Two SC Judges Authored More Than 100 Judgments Each in 2021
In 2021, the average SC judge delivered 23 judgments.
Out of the 865 judgements delivered by the Supreme Court in 2021, a whopping 111 were authored by Justice M.R. Shah. Justice D.Y. Chandrachud was a close second, authoring 100 judgments in the same year. Justice P.S. Narasimha, on the other hand, delivered one judgment.
In this post, we study the number of judgments authored by each sitting Judge of the Supreme Court.
The average number of judgments delivered per judge in 2021 was 23, and the median was 19. The low average and median can be attributed to the appointment of nine judges to the Court in late August, who had only about four months to deliver judgments in 2021.
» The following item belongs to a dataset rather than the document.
the effort, from another seed, found a lower form, by over 0.02 J/m², in 0 of 39 bare films that keep their phase. The largest gain was 0.00 J/m², or 0% of their mean surface energy. One-shot gaps are wider than self-consistent ones by 10% in TiO2, 33% in CeO2, and within 5% of them in our other compounds that had both."}, {"for": ["1 × (H2O taken up) on each face", "2 × (H2O taken up) on each face", "3 × (H2O taken up) on each face", "4 × (H2O taken up) on each face", "1 × (HF taken up) on each face", "2 × (HF taken up) on each face", "1 × (HCl taken up) on each face", "2 × (HCl taken up) on each face", "1 × (NH3 taken up) on each face", "2 × (NH3 taken up) on each face", "1 × (O replaced by NH) on each face", "2 × (O replaced by NH) on each face"], "about": "Single points, in VASP unless another code is named, on r²SCAN+rVV10 structures that the learned potential PET-MAD searched, at 0 K with static nuclei. One-shot HSE06 is HSE06's energy and levels on r²SCAN+rVV10's orbitals, without self-consistency. The crystals' ionisation energies in HSE06, one-shot or self-consistent, against 9 from photoemission on oxides and GaN: 7% off on average (our mark is 10%), and 3 are too large in size; the changes between them are 71% off (mark 50%), and 24 of 27 go the right way. This missed our marks. A search with twice the effort, from another seed, found a lower form, by over 0.02 J/m², in 4 of 34 films with an ending or moved ions that keep their phase. The largest gain was 0.09 J/m², or 8% of their mean surface energy. With hydrogen on the faces, the levels depend on which of several nearly tied arrangements is lowest. In 33 of our first 94 watered films with several forms, those within 0.1 eV of each other differed by over 0.5 eV in the vacuum's step, and by up to 1.9 eV, or 30% of an ionisation energy. One-shot gaps are wider than self-consistent ones by 10% in TiO2, 33% in CeO2, and within 5% of them in our other compounds that had both."}, {"for": ["1 × (O replaced by 2 F) on each face", "2 × (O replaced by 2 F) on each face", "1 × (O replaced by 2 Cl) on each face", "1 × (3 O replaced by 2 N) on each face", "1 × (O added as a peroxide) on each face", "2 × (O added as a peroxide) on each face"], "about": "Single points, in VASP unless another code is named, on r²SCAN+rVV10 structures that the learned potential PET-MAD searched, at 0 K with static nuclei. One-shot HSE06 is HSE06's energy and levels on r²SCAN+rVV10's orbitals, without self-consistency. The crystals' ionisation energies in HSE06, one-shot or self-consistent, against 9 from photoemission on oxides and GaN: 7%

Justices Vineeth Saran, Dinesh Maheshwari, Krishna Murari, Vikram Nath, J.K. Maheshwari, Hima Kohli, C.T. Ravikumar, M.M. Sundresh, Bela M. Trivedi and P.S. Narasimha authored less than ten judgments each. However, the last seven of these judges were elevated to the Supreme Court only on August 31st 2021. Out of the judges appointed in August, Justices Abhay S. Oka and B.V. Nagarathna authored 20 and 19 judgments respectively — a significantly higher number than those written by the other judges in their cohort.
It must be noted that the number of judgments authored by a judge cannot be correlated with their productivity. This is because not all judgments are qualitatively similar. Further, Judges of the Supreme Court do not sit together (en banc) to hear a case, instead hearing cases in division benches. This means that there is a variance in the number of cases allotted to each judge, likely impacting the number of judgments they author. For instance, Justice M.R. Shah, the most prolific author in our study, was a part of 216 Benches in 2021, compared to Justice C.T. Ravikumar, who was a part of seven Benches in the same year.
The Court enters 2022 with a staggering 69,555 pending cases. Adding more judges to the Court would not necessarily lead to a decrease in pendency. Interestingly, increasing the working strength of the Court seems to produce an opposite effect, with an overall decrease in the number of judgments delivered. One possible explanation for this is that the Registrar of the Court may more aggressively club together more cases, leading to fewer judgments needed to dispose of the same number of cases.
There are currently 33 Judges at the Supreme Court of India — one short of its maximum designated strength of 34. Whether there will be a change in the number of judgments delivered by the Court in 2022 remains to be seen.